The veteran journalist's "The Price of Politics" chronicles the inside story of how Obama and the US Congress tried, and failed, to restore the American economy and set it on a course to fiscal stability. It spans the three and a half tumultuous years beginning just before Obama's inauguration in early 2009 and lasting through the summer of 2012.

The book, published by Simon & Schuster, examines the struggle between Obama and the US Congress to manage federal spending and tax policy. More than half the book focuses on the intense 44-day crisis in June and July 2011 when the US came to the brink of a potentially catastrophic default on its debt.

 

Woodward pierces the secretive world of Washington policymaking with a close-up story crafted from meeting notes, documents, working papers and interviews with key players, including Obama and House Speaker John Boehner.

"The debt limit crisis was a time of peril for the US, its economy and its place in the global financial order. When you examine the record in depth, you cannot help but conclude that neither President Obama nor Speaker Boehner handled it particularly well," he writes.

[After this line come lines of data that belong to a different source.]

## TlSe-type InGaSe₂
r2SCAN+rVV10 results
density: 5.62 g/cm3
formation energy ΔEcp relative to the most competing phases: 86 meV per atom
crystal binding energy relative to isolated atoms: 3.35 eV per atom
electronic density of states at the Fermi level N(EF): 0.03 per eV per atom

## tetragonal RbLiSe (space group P4/nmm, No. 129)
r²SCAN results
density: 3.57 g/cm3
formation energy ΔEcp relative to the most competing phases: -39 meV per atom
crystal binding energy relative to isolated atoms: 3.00 eV per atom

## NaHg2TiF6 (space group C2)
r2SCAN+U results
density: 5.44 g/cm3
formation energy ΔEcp relative to the most competing phases: 14 meV per atom
electronic density of states at the Fermi level N(EF): 0.04 per eV per atom

## ScOBr (space group Pmmn)
r2SCAN+rVV10 results
density: 3.87 g/cm3
formation energy ΔEcp relative to the most competing phases: -35 meV per atom
crystal binding energy relative to isolated atoms: 5.93 eV per atom

## Th2Pd2Sn (space group P4/mbm)
GGA-PBEsol results
density: 11.39 g/cm3
electronic density of states at the Fermi level N(EF): 0.50 per eV per atom

## monoclinic Ac₂NiMnO₆ (space group C2/m, No. 12)
r2SCAN+U results
density: 9.07 g/cm3
formation energy ΔEcp relative to the most competing phases: -48 meV per atom

## orthorhombic CaBiO₂I (space group Cmcm, No. 63)
r2SCAN+rVV10 results
density: 6.39 g/cm3
formation energy ΔEcp relative to the most competing phases: -73 meV per atom
crystal binding energy relative to isolated atoms: 4.43 eV per atom

## SrPt2ZnIn2 (space group P6/mmm), no spin
r²SCAN results
density: 10.19 g/cm3
crystal binding energy relative to isolated atoms: 3.92 eV per atom
electronic density of states at the Fermi level N(EF): 0.30 per eV per atom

Simulation summary

crystal  space group  observed  functional  remark  computed energy gap [eV]
rhombohedral ZnGeTe<sub>2</sub>  R3m, No. 160  -  DFT-HSE06  -  0.79
CsCuPTeSe2  P21/c  -  DFT-HSE06  -  2.08
LaZnSbO  P4/nmm  -  DFT-HSE06  -  0.57
tetragonal Sc<sub>2</sub>CuSb  I4/mmm, No. 139  -  DFT-r2SCAN  -  0.00
orthorhombic Fe<sub>5</sub>B<sub>6</sub>  Cmmm, No. 65  -  DFT-r2SCAN  -  0.00
As2O2S  P1  -  DFT-HSE06  -  3.25
CsGaSb3As  Pnma  -  r2SCAN+rVV10  -  0.78
tetragonal Cs<sub>2</sub>SnBrCl<sub>5</sub>  I4mm, No. 107  -  G0W0 with spin-orbit coupling  -  4.97
Cs5AgSi3Te9  P213  -  DFT-HSE06  -  2.15
orthorhombic Cs<sub>2</sub>SnTe<sub>4</sub>  Pnma, No. 62  -  DD-RSH-CAM with spin-orbit coupling  -  1.33
orthorhombic Ca<sub>2</sub>PtSi  Cmcm, No. 63  -  DFT-HSE06  -  0.00
hexagonal (SF<sub>3</sub>)(BF<sub>4</sub>)  P6<sub>3</sub>mc, No. 186  -  HSE06+D3  -  7.92
beta-Si<sub>3</sub>N<sub>4</sub>  P6<sub>3</sub>/m, No. 176  Si3N4 (amorphous): band gap = 5.0 eV (approximate value)  DFT-HSE06  -  5.77
trigonal SrZrTeO<sub>6</sub>  P312, No. 149  -  DFT-HSE06  -  4.65
TlIn5P6  P31m  -  G0W0 with spin-orbit coupling  -  1.09
monoclinic Ag<sub>2</sub>In<sub>2</sub>SeS<sub>3</sub>  C2, No. 5  -  DD-RSH-CAM with spin-orbit coupling  -  1.76
triclinic TaNbO<sub>2</sub>I<sub>4</sub>  P1, No. 1  -  G0W0 with spin-orbit coupling  -  1.77
orthorhombic Cu<sub>3</sub>NiPd<sub>2</sub>O<sub>6</sub>  Pmna, No. 53  -  DFT-HSE06  -  2.99
triclinic PbC<sub>2</sub>NH<sub>8</sub>I<sub>2</sub>Br  P1, No. 1  -  DFT-HSE06  -  2.58
rhombohedral Li<sub>2</sub>Lu<sub>2</sub>CO<sub>2</sub>  R-3m, No. 166  -  DFT-r2SCAN  -  0.76
triclinic Cu<sub>4</sub>Mo<sub>5</sub>O<sub>17</sub>  P-1, No. 2  -  DFT-HSE06  -  1.67
monoclinic ordered Sn<sub>0.75</sub>Ge<sub>0.25</sub>  P2/c, No. 13  -  DFT-r2SCAN  without spin-orbit coupling  0.06
rhombohedral (NO)(PF<sub>6</sub>)  R3, No. 146  -  DFT-HSE06  -  4.28
GeMoN4  R3m  -  G0W0 with spin-orbit coupling  -  1.84
triclinic Li<sub>2</sub>W<sub>4</sub>O<sub>8</sub>I<sub>3</sub>Br<sub>7</sub>  P-1, No. 2  -  r2SCAN+rVV10  -  0.52
tetragonal Be<sub>2</sub>Si<sub>2</sub>C<sub>3</sub>  I-4m2, No. 119  -  DD-RSH-CAM  -  1.65
SrCaSn2O6  Pmc21  -  DFT-HSE06  -  3.87
AlSi2C4P  I-42m  -  DD-r2SCANH  -  2.56
triclinic CrSiS<sub>3</sub>  P-1, No. 2  -  DFT-HSE06  -  1.95
orthorhombic HfVP  Pnma, No. 62  -  DFT-r2SCAN  -  0.00
monoclinic LiIn<sub>3</sub>GaP<sub>3</sub>TeS  P2, No. 3  -  DFT-HSE06  -  1.77
HfGeO4  I41/amd  -  DFT-HSE06  -  6.19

"Despite their evolving personal relationship, neither was able to transcend their fixed partisan convictions and dogmas. Rather than fixing the problem, they postponed it."

According to Woodward, it is a fact that Obama was handed a miserable, faltering economy and faced a recalcitrant Republican opposition.

"But presidents work their will - or should work their will - on the important matters of national business. Presidents Reagan and Clinton largely worked their will.

"Obama has not. The mission of stabilising and improving the economy is incomplete," he writes.

Woodward, who has shared two Pulitzer Prizes - first for The Washington Post's coverage of the Watergate scandal, and later for coverage of the 9/11 attacks, argues that as Obama and Boehner struggled through the most intense moments of the crisis, each contended with powerful conflicts in his own party.

His book shows why the grand bargain was never reached, and how the president, the speaker and the Congress settled for stopgap measures that delayed any serious deficit reduction until 2013.

With extensive documentation and firsthand accounts, Woodward reveals how the broken relationship between the White House and Capitol Hill drove the US economy to the edge of the fiscal cliff, where it remains.